Fools rush in, so here I am
Very glad to be unhappy
I can’t win, but here I am
More than glad to be unhappy
Peace of mind,
where’s the happiness we should be havin’?
We can’t find any answers in the good times we had.
Keaau Beach, Hawaii
Feb. 6 `73
For the better part of the past week, I had worried about where I would sleep, or if I was going to get rained on. Not last night! I had a
warm place to sleep, and I was camped at the end of the road, so I
didn’t have to worry too much about getting busted. It was more a
daytime thing with the pigs anyway. After dark they left you alone. I had a beautiful view of the ocean surf breaking in front of me and
nothing but clear sky above me. After all of my “creaturely needs”
were fulfilled, and the big orange sun sank into the ocean, I sat back
and watched as the sky filled with twinkling stars. It couldn’t have
God, was that an enjoyable evening. I felt extremely happy, but in
retrospect, last night’s happiness was a different kind of happiness
than the happiness I had felt when I was with Carol Sue. That
happiness was indescribable. It was also different from the happiness I had felt when I coasted my bicycle down Ten Sleep Canyon. That was a “blissed out happiness.” It was even different from the happiness that I had felt when I dropped acid on a religious quest in the Deadstream Swamp.
Last night’s happiness was the closest “I” could get to being happy.
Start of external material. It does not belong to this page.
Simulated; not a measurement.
{"formula": "Bi2NpMoO8", "space_group": "Cmmm", "property": "relaxed structure and formation energy", "method": {"name": "r²SCAN", "program": "dft", "known_error": "On compounds of Pa to Cm in our tests, with or without rVV10, it missed over 50 measured formation enthalpies by 0.07 to 0.08 eV per atom and 147 volumes by 2.2% on average."}, "notes": ["A learned potential took the relaxation's first steps, and DFT finished it. No distortion of lower symmetry was looked for, except any that an order of spins or orbitals brings, so the crystal may be unstable against one.", "The values with spin–orbit coupling rest on a further run, with no atom moved and the spins started along c. All the others leave it out. With Pa to Cm we haven't tested the coupling's effect on the formation energy against measurement, and it can differ much between functionals and between programs.", "The hull is built from a list of measured and predicted phases of these elements, in the same method. Most of those were relaxed by a learned potential and then loosely by DFT, which in a few left the potential's cell as it was.", "In our tests the cohesive energies of 22 transition metals missed by 0.4 eV per atom on average, and a compound carries its elements' errors in proportion.", "In our tests the cohesive energies of Th to Cm missed by up to 1 eV per atom.", "Without spin–orbit coupling, which lowers free atoms of Tl, Pb, Bi and Po, the cohesive energy is too high.", "A label such as O1 counts that element's sites, in the structure's order.", "Our list of phases has no other structure of this formula, so none was compared.", "A partly filled 5f shell has several states in r²SCAN, and a calculation can end in one that is up to 0.1 eV per atom above the lowest, with another gap and another ranking of the magnetic orders.", "The moments on neptunium are the spins alone, without the orbital moment, which opposes the spin and is usually as large or larger. The real moments on neptunium, and their order, may be quite different, or they may vanish.", "Neptunium has no stable isotope, so this crystal is radioactive.", "Its gap is called direct or indirect in the zone of the magnetic cell, which is twice as large as the crystal's primitive cell and folds its bands. r²SCAN puts the filled 5f levels of neptunium too high and the empty ones too low, so the real gap may be much wider than r²SCAN's, as it was by 1.5 to 2 eV in our tests of three dioxides.", "r²SCAN can choose the wrong magnetic order, or give one to a crystal that really has none."], "caution": "Some of these results are doubtful; see the notes after them.", "values": {"formation_energy_eV_per_atom": -2.052, "energy_above_hull_meV_per_atom": 178, "cohesive_energy_eV_per_atom": 5.16, "band_gap_eV": 0.41, "gap_is_direct": false, "least_direct_gap_eV": 0.43, "density_g_per_cm3": 8.12, "volume_Å3_per_atom": 14.97, "magnetic_order": "antiferromagnetic", "kind_of_order_is_decided_in_this_method": true, "net_moment_μB_per_formula_unit": 0.0, "formation_energy_with_spin_orbit_eV_per_atom": -1.968, "band_gap_with_spin_orbit_eV": 0.32, "dimensions_of_bonding": 3, "is_polar": false, "nearest_neighbours_Å": {"Mo–O": 1.86, "Np–O": 2.22, "Bi–O": 2.25}, "neighbours": {"Bi": "6 O (2 at 2.25, 2 at 2.36 and 2 at 2.44 Å) [BiO₆ octahedron, angles 79 to 95°]", "Np": "6 O (2 at 2.22 and 4 at 2.28 Å) [NpO₆ octahedron, angles 69 to 111°]", "Mo": "6 O (2 at 1.86 and 4 at 1.98 Å) [MoO₆ octahedron, angles 81 to 99°]", "O1": "1 Np at 2.22 Å and 2 Bi at 2.25 Å", "O2": "1 Mo at 1.86 Å and 2 Bi at 2.44 Å", "O3": "1 Mo at 1.98 Å, 1 Np at 2.28 Å and 1 Bi at 2.36 Å"}, "shortest_distances_of_other_pairs_Å": {"Bi–Bi": 3.29, "Np–Mo": 3.37, "Bi–Mo": 4.0}, "lowest_mixture_of_other_formulas": [{"formula": "Bi2MoO6", "space_group": "Pca2_1", "share_of_atoms": 0.75, "formation_energy_eV_per_atom": -1.745, "structure_is_from": "the Materials Project"}, {"formula": "NpO2", "space_group": "Fm-3m", "share_of_atoms": 0.25, "formation_energy_eV_per_atom": -3.689, "structure_is_from": "the Materials Project"}], "energy_above_that_mixture_meV_per_atom": 178}, "structure": {"cell": {"a": 7.305, "b": 7.289, "c": 6.749}, "sites": [["Bi", "4k", 0, 0, 0.2561], ["Np", "2b", 0.5, 0, 0], ["Mo", "2c", 0.5, 0, 0.5], ["O", "4g", 0.1967, 0, 0], ["O", "4h", 0.246, 0, 0.5], ["O", "8n", 0, 0.323, 0.2781]], "relaxed_in": "r²SCAN", "before_relaxation": {"source": "a calculated one from the Alexandria database", "space_group": "Cmmm", "cell": {"a": 7.25, "b": 7.391, "c": 6.829}, "sites": [["Bi", "4k", 0, 0, 0.2612], ["Np", "2b", 0.5, 0, 0], ["Mo", "2c", 0.5, 0, 0.5], ["O", "4g", 0.2264, 0, 0], ["O", "4h", 0.2166, 0, 0.5], ["O", "8n", 0, 0.3241, 0.2535]]}}, "notes_on_the_results": {"notes": ["Through its 6 O, Bi shares edges with 2 Bi, and corners with 4 Np and 4 Mo. Through its 6 O, Np shares edges with 2 Mo, and corners with 8 Bi. Through its 6 O, Mo shares edges with 2 Np, and corners with 8 Bi.", "The formation energy is relative to rhombohedral Bi, α-Np, bcc Mo and O₂ molecules.", "Against the structure on which the magnetic orders were first compared, the lowest one's relaxation strains the crystal by up to 2.1% and shifts atoms by up to 0.11 Å.", "Spin–orbit coupling changes the gap by at most a third, and on average narrows the direct gaps by under a third of the least one, so the bands are taken not to be inverted by it."]}, "run_times": {"relaxation_and_ground_state": ["The learned potential PET-OMat, first guess at the structure, which DFT may not use (12 atoms): 7 s on 4 vCPUs (AMD EPYC).", "r²SCAN single point, 5 runs (12 atoms): from 22 s (150 k-points, light settings) to 75 s (192 k-points, spin-polarised, light settings) on 4 vCPUs (Intel Xeon), summing to 4.4 min.", "r²SCAN single point, 12 runs (spin-polarised): from 17 s (24 atoms, 75 k-points, light settings) to 8.7 min (24 atoms, 128 k-points) on 16 vCPUs (Intel Xeon), summing to 25 min.", "r²SCAN relaxation, 2 runs (spin-polarised): 86 s (12 atoms, 216 k-points, 10 steps) and 11 min (24 atoms, 120 k-points, 12 steps) on 16 vCPUs (Intel Xeon).", "r²SCAN relaxation, 2 runs (24 atoms, spin-polarised, 9 steps): 11 min (120 k-points) and 18 min (108 k-points) on 32 vCPUs (Intel Xeon).", "r²SCAN relaxation, with its SCF unconverged, 2 runs (24 atoms, spin-polarised): 3.1 min (120 k-points) and 5.9 min (108 k-points) on 16 vCPUs (Intel Xeon).", "r²SCAN single point with band energies, 3 runs (24 atoms, spin-polarised): from 2.6 min (32 k-points, bands at 13 k-points) to 7.1 min (128 k-points, bands at 20 k-points) on 16 vCPUs (Intel Xeon), summing to 17 min.", "r²SCAN+SOC single point with band energies, 2 runs (24 atoms, 32 k-points): 29 min (bands at 13 k-points) and 85 min (with a search for the band edges over many further k-points) on 16 vCPUs (Intel Xeon).", "Together these used 63 vCPU-hours."]}}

It was a happiness concentrated in my own ego. It was the same kind of happiness that I had felt when on a summer night four years ago I had found myself overlooking the bright lights of San Diego. It was also the same kind of happiness that filled me to bursting when, in Seattle, under that Monorail train, I had just escaped what I felt was to be certain death. On those occasions, “I” was happy, very, very happy. When desires become satisfied, when security, appetite, and multiple addictions become satisfied–-happiness overwhelms. That kind of happiness was certainly welcome, but at best (unfortunately), that kind of happiness occurred infrequently and was soon gone.